It would be interesting to see its MMU details.
On Aug 30, 2019, at 7:46 PM, Clem cole
<clemc(a)ccc.com> wrote:
There was most definitely a TLB or as Dave called it ‘The TB’ ***
Remember Dave Cane (Masscomp hw lead) was part of the 780, led the 750 and designed the
BI before he left dec. He was a bus and memory specialist
*** west coast VS east coast training - calling it a TB vs a TLB.
Sent from my PDP-7 Running UNIX V0 expect things to be almost but not quite.
> On Aug 30, 2019, at 9:13 PM, Bakul Shah <bakul(a)bitblocks.com> wrote:
>
>> On Fri, 30 Aug 2019 20:58:13 -0400 Clem Cole <clemc(a)ccc.com> wrote:
>>
>> Actually not in lock step. They were independent. One was called the
>> executor and the other the fixer. When a fault was detected the executor
>> was sent wait stated while the fixer handled the fault and refilled the
>> TLB. Once the TLB was set to instruction was allowed to complete. Btw
>> when the 68010 was released the pals on the board were changed to allow the
>> executor to actually take the fault and do something else while the fixer
>> replaced the TLB entry
>
> As I remember, the issue with 68000 was that instructions were
> not restartable so in case of accessing memory that didn't
> exist, you couldn't take a segfault and do anything useful.
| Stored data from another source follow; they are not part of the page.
{"formula": "Pb3Co on top of a-ZrO2", "xc": "r²SCAN", "remark": "a learned potential made the glass; this method failed a lab check: effective work function on HfO₂", "effective work function [eV]": 4.264}
{"formula": "crystalline Ir3Pt on top of a-HfSiO4", "xc": "r²SCAN", "remark": "a learned potential made the glass; this method failed its lab check", "effective work function [eV]": 5.496}
{"formula": "largely disordered Tl3Hf on top of a-HfSiO4, interfacial oxygen 7 nm⁻²", "xc": "r²SCAN", "remark": "a learned potential made the glass; this method failed its lab check", "effective work function [eV]": 4.577}
{"formula": "crystalline Hf3Nb on top of a-Al2O3, interfacial oxygen 7 nm⁻²", "xc": "r²SCAN", "remark": "a learned potential made the glass; this method failed its lab check", "effective work function [eV]": 3.692}
{"formula": "crystalline PdTc on amorphous Al2O3 with 2 O/nm² between them", "xc": "r²SCAN", "remark": "a learned potential made the glass; this method failed its lab check", "effective work function [eV]": 5.225}
{"formula": "Pt3Mn on top of a-Al2O3", "xc": "r²SCAN", "remark": "a learned potential made the glass; this method failed a lab check: effective work function on HfO₂", "effective work function [eV]": 5.178}
{"formula": "crystalline NbVC2 on top of a-Al2O3, interfacial oxygen 2 nm⁻²", "xc": "r²SCAN", "remark": "a learned potential made the glass; this method failed its lab check", "effective work function [eV]": 5.185}
{"formula": "largely disordered AgAl on top of a-Al2O3, interfacial oxygen 7 nm⁻²", "xc": "r²SCAN", "remark": "a learned potential made the glass; this method failed its lab check", "effective work function [eV]": 4.147}
{"formula": "crystalline HfMoC2 on top of a-HfO2, interfacial oxygen 7 nm⁻²", "xc": "r²SCAN", "remark": "a learned potential made the glass; this method failed its lab check", "effective work function [eV]": 4.035}
{"formula": "PbTa on top of a-HfO2", "xc": "r²SCAN", "remark": "a learned potential made the glass; this method failed a lab check: effective work function on HfO₂", "effective work function [eV]": 4.342}
{"formula": "crystalline PtRu on top of a-Al2O3", "xc": "r²SCAN", "remark": "a learned potential made the glass; this method failed its lab check", "effective work function [eV]": 5.310}
{"formula": "Pd3Ti on top of a-ZrO2", "xc": "r²SCAN", "remark": "a learned potential made the glass; this method failed a lab check: effective work function on HfO₂", "effective work function [eV]": 4.232}
{"formula": "crystalline Zr3HfN4 on amorphous Al2O3 with 7 O/nm² between them", "xc": "r²SCAN", "remark": "a learned potential made the glass; this method failed its lab check", "effective work function [eV]": 4.679}
{"formula": "crystalline OsW on top of a-Al2O3, interfacial oxygen 2 nm⁻²", "xc": "r²SCAN", "remark": "a learned potential made the glass; this method failed its lab check", "effective work function [eV]": 4.842}
{"formula": "Mo3Au on top of a-ZrO2", "xc": "r²SCAN", "remark": "a learned potential made the glass; this method failed a lab check: effective work function on HfO₂", "effective work function [eV]": 4.232}
{"formula": "crystalline Hf3AlC4 on top of a-ZrO2, interfacial oxygen 4.5 nm⁻²", "xc": "r²SCAN", "remark": "a learned potential made the glass; this method failed its lab check", "effective work function [eV]": 3.487}
{"formula": "Be3Ir on top of a-HfO2", "xc": "r²SCAN", "remark": "a learned potential made the glass; this method failed a lab check: effective work function on HfO₂", "effective work function [eV]": 3.625}
{"formula": "Ni3Be on top of a-HfO2", "xc": "r²SCAN", "remark": "a learned potential made the glass; this method failed a lab check: effective work function on HfO₂", "effective work function [eV]": 4.243}
{"formula": "largely disordered Ir3Tl on top of a-HfSiO4", "xc": "r²SCAN", "remark": "a learned potential made the glass; this method failed its lab check", "effective work function [eV]": 4.746}
{"formula": "crystalline W3NbC4 on top of a-ZrO2, interfacial oxygen 4.5 nm⁻²", "xc": "r²SCAN", "remark": "a learned potential made the glass; this method failed its lab check", "effective work function [eV]": 4.069}
{"formula": "Re3Ir on top of a-ZrO2", "xc": "r²SCAN", "remark": "a learned potential made the glass; this method failed a lab check: effective work function on HfO₂", "effective work function [eV]": 4.381}
{"formula": "crystalline Cr on top of a-HfO2, interfacial oxygen 7 nm⁻²", "xc": "r²SCAN", "remark": "a learned potential made the glass; this method failed its lab check", "effective work function [eV]": 4.574}
{"formula": "NiRe on top of a-ZrO2", "xc": "r²SCAN", "remark": "a learned potential made the glass; this method failed a lab check: effective work function on HfO₂", "effective work function [eV]": 4.360}
{"formula": "Nb3Al on top of a-HfSiO4", "xc": "r²SCAN", "remark": "a learned potential made the glass; this method failed a lab check: effective work function on HfO₂", "effective work function [eV]": 3.984}
{"formula": "crystalline HfScN2 on top of a-ZrO2, interfacial oxygen 4.5 nm⁻²", "xc": "r²SCAN", "remark": "a learned potential made the glass; this method failed its lab check", "effective work function [eV]": 4.114}
{"formula": "Os on top of a-HfO2", "xc": "r²SCAN", "remark": "a learned potential made the glass; this method failed a lab check: effective work function on HfO₂", "effective work function [eV]": 4.402}
{"formula": "largely disordered Y3Ru on top of a-ZrO2, interfacial oxygen 2 nm⁻²", "xc": "r²SCAN", "remark": "a learned potential made the glass; this method failed its lab check", "effective work function [eV]": 3.661}
{"formula": "IrTc on top of a-HfO2", "xc": "r²SCAN", "remark": "a learned potential made the glass; this method failed a lab check: effective work function on HfO₂", "effective work function [eV]": 4.451}
{"formula": "crystalline IrV on amorphous ZrO2 with 7 O/nm² between them", "xc": "r²SCAN", "remark": "a learned potential made the glass; this method failed its lab check", "effective work function [eV]": 4.946}
{"formula": "Cd3Hf on top of a-ZrO2", "xc": "r²SCAN", "remark": "a learned potential made the glass; this method failed a lab check: effective work function on HfO₂", "effective work function [eV]": 3.790}
{"formula": "Ti3Ta on top of a-Al2O3", "xc": "r²SCAN", "remark": "a learned potential made the glass; this method failed a lab check: effective work function on HfO₂", "effective work function [eV]": 3.716}
{"formula": "crystalline Ti3WC4 on top of a-ZrO2, interfacial oxygen 4.5 nm⁻²", "xc": "r²SCAN", "remark": "a learned potential made the glass; this method failed its lab check", "effective work function [eV]": 3.827}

> This is why you needed a second processor to deal with an
> external MMU. There would have been no TLB unless you actually
> added an external TLB -- but an external CAM would've been
> very expensive. May be a direct map?
>
> What we did at Fortune was to utilize a 4 entry external map:
> text, data, extra and stack. When a new function was invoked
> it would do a 'probe'. If the probe caused a segfault, stack
> was extended in the handler. The probe didn't have to be
> restartable. So we didn't need a second 68k. This logic may
> have been in the V7 port we started from.